If a car enthusiast wants a large picture of his or her favorite car on a wall of an office or a garage or a basement, Central Classic Cars can provide murals in such sizes as 6 feet by 4 feet or 9 feet by 7 feet or even 13 feet by 9 feet.
"They come in a variety of sizes," he said. "A person could literally have a photo of their own car taken and put on one of these things."
The mural can be created on heavy vinyl with pipes at the top and bottom, or on canvas to create the look a large picture or painting.
"Or you can put in into wallpaper and you can actually wallpaper a garage or a room," he said. "Things like this can create a wonderful focal point."
Some examples of scenes include racing cars, classic cars and scenes where cars are driving through a forest.
"There's a scene like an old gas station and we have the rights to all the Hot Rod magazine covers," he said. "You can also put your own car on the magazine cover."
Living in northwest Ohio isn't really necessary to take part in the business, Putsch said.
"Quite honestly, many of our cars are not being sold in Ohio," he said. "Many go the East and West coasts. "That's not a surprise at all. The two coasts are more affluent, more discretionary income."
Through online communication, he has sold cars to people as far away as the south of France and Argentina.
"It doesn't particularly matter where you are," he said. "Being on a busy road helps with local exposure, but with the Internet makes for a very small world.
"Ninety-five percent of the time they've never seen the car before it's dropped off to them from a truck, except for pictures and Internet images," he said. "So they know who I am. So they trust what I'm telling them. They're people I now know but have never met."
For more local classic car owners, there's a high-end detailing service.
"It's not simply washing and waxing, but we're involved with products that are very unique," he said. "The detail portion of the business can make any car look incredible and have a very good longevity."
And for cars that need some fixing up, the new building is to provide space for a body shop with a spray booth for body and paint work.
"We'll be able to do a lot of things in-house," he said. "We'll have mechanical lists and tools and all those types of things."
"We deal with a lot of different types of cars," Putsch said. "But we specialize in convertibles, a fun summer car. A large percentage of the cars that we buy to resell are convertibles."
But the business also handles trucks, motorcycles, coupes and sedans.
"It runs the gamut, really," he said. "Both European and American."
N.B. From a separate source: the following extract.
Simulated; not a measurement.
{"formula": "Tl4AlF7", "space_group": "C2/m", "property": "electric field gradients and quadrupole couplings", "method": {"name": "r²SCAN+rVV10", "program": "our DFT code", "known_error": "In our tests on 74 crystals, 83 quadrupole couplings of various elements lay typically 10% from the measured ones, and within 25% four times in five, though small ones can be far off."}, "notes": ["The gradients are for atoms at rest. Vzz is the tensor's principal value of largest size. A coupling is the size of eQVzz/h, for the isotope's tabulated quadrupole moment Q (Stone, IAEA, INDC(NDS)-0833, 2021). A site's number counts its element's sites in the structure's order.", "Spin–orbit coupling is left out, which can move the gradients at and beside Tl. In our tests it moved some heavy elements' by next to nothing, and Bi's in Bi₂Se₃ by over half.", "We haven't compared a gradient at Tl1 and Tl2 with measurement, so the known error doesn't cover it.", "The remaining notes are on the crystal's structure and ground state.", "Without spin–orbit coupling, the gap in r²SCAN+rVV10 of a halide of Tl or Pb is typically about 10% too narrow.", "With spin–orbit coupling a gap in r²SCAN+rVV10 is usually too narrow, so it needn't be nearer the real one than the gap without."], "caution": "The crystal's structure or ground state is in some doubt; see the notes after the results.", "values": {"sites": {"Tl1": {"Vzz_1e21_V_per_m2": -17.3, "asymmetry": 0.55}, "Tl2": {"Vzz_1e21_V_per_m2": -10.1, "asymmetry": 0.38}, "Al": {"Vzz_1e21_V_per_m2": 2.51, "asymmetry": 0.18, "Vzz_axis": "along b (towards a neighbouring F)", "isotope": "27Al", "quadrupole_coupling_size_MHz": 8.91, "highest_NQR_line_MHz": 2.66}, "F1": {"Vzz_1e21_V_per_m2": 10.6, "asymmetry": 0.2}, "F2": {"Vzz_1e21_V_per_m2": 4.78, "asymmetry": 0.17}, "F3": {"Vzz_1e21_V_per_m2": 5.54, "asymmetry": 0.06}, "F4": {"Vzz_1e21_V_per_m2": 1.56, "asymmetry": 0.27}}}, "structure": {"cell": {"a": 12.967, "b": 3.733, "c": 11.175, "beta": 126.47}, "sites": [["Tl", "4i", 0.2182, 0, 0.6332], ["Tl", "4i", 0.4158, 0, 0.1968], ["Al", "2a", 0, 0, 0], ["F", "2b", 0, 0.5, 0], ["F", "4i", 0.0813, 0, 0.1974], ["F", "4i", 0.148, 0, 1.022], ["F", "4i", 0.3565, 0, 0.5541]], "relaxed_in": "r²SCAN+rVV10", "starting_structure": "a calculated one from the Alexandria database"}, "ground_state": {"method": "r²SCAN+rVV10", "program": "our DFT code", "energy_above_hull_meV_per_atom": 35, "magnetic_order": "none"}, "repeats": [{"of": "a calculation of field gradients", "report": ["Electric field gradients at Al, by VASP in r²SCAN+rVV10, for the crystal at rest. Vzz is the tensor's principal value of largest size, in 10²¹ V/m², and η its asymmetry. C_Q is the size of eQVzz/h, for ²⁷Al, which has spin 5/2 and Q = +146.6 mb. Every atom is held where it was in our DFT code's calculation of the field gradients.", "Al: Vzz = +2.81 along b (towards a neighbouring F) and η = 0.22, so ²⁷Al has C_Q = 9.96 MHz and its highest NQR line at 2.96 MHz.", "Vzz at other sites: Tl1 −16.5, Tl2 −5.80, F1 +10.7, F2 +4.82, F3 +5.60, F4 +1.60.", "Spin–orbit coupling is left out, which can move the gradients at and beside Tl.", "In our tests in r²SCAN, gradients of over 10²¹ V/m² differed between the two codes by 2.5% in the median, and by 14% or more at one site in ten.", "The number of sites follows from the structure, which the repeat holds, so it isn't checked."]}], "notes_on_the_results": {"notes": ["By Löwdin's projections, Al's p orbital along the axis of Vzz holds 0.37 electrons, and the two across it 0.39 each on average. These counts move charge from anions to cations, so they compare only between sites with like neighbours, and to about 0.03 electron. In our tests an imbalance of under 0.2 electron followed the gradient poorly.", "The remaining notes are on the crystal's structure and ground state.", "The crystal's relaxation moved far from the starting structure.", "The crystal's strongest bonds, judged by their lengths, formed layers before its relaxation, and now form a three-dimensional network."]}, "run_times": {"this_property": ["Our DFT code, r²SCAN+rVV10 single point with electric field gradients (12 atoms, 180 k-points): 12 s on 16 vCPUs (Intel Xeon).", "Our DFT code, r²SCAN+rVV10 single point (12 atoms, 180 k-points): 8 s on 16 vCPUs (Intel Xeon).", "Together these used 5.3 vCPU-minutes."]}}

Recent examples include a 1998 Ferrari, a 1955 Thunderbird, a 1962 Thunderbird, a 1931 Studebaker convertible and a 1964 Studebaker pickup truck.
"Cars have to have a fun level, a rarity, a uniqueness," Putsch said. "As long as they're the rare kind of car or the kind that puts a smile on your face when driving it."
One of the attractions of older cars is the driving experience, Putsch said.
"Older cars from the '50s, '60s, '70s, they give you a whole different feel, a whole different experience," he said. "It might not be the smoothest shifting, but it's an experience, that passion of driving that you lose with today's modern cars.
"For a lot of people it brings back memories of the past," he said. "Drive-in movies and Jolly's. Our whole lives have revolved around cars.
"We don't sell cars, we're selling an experience," he said. "People who are reliving the past or trying to grab hold of the past."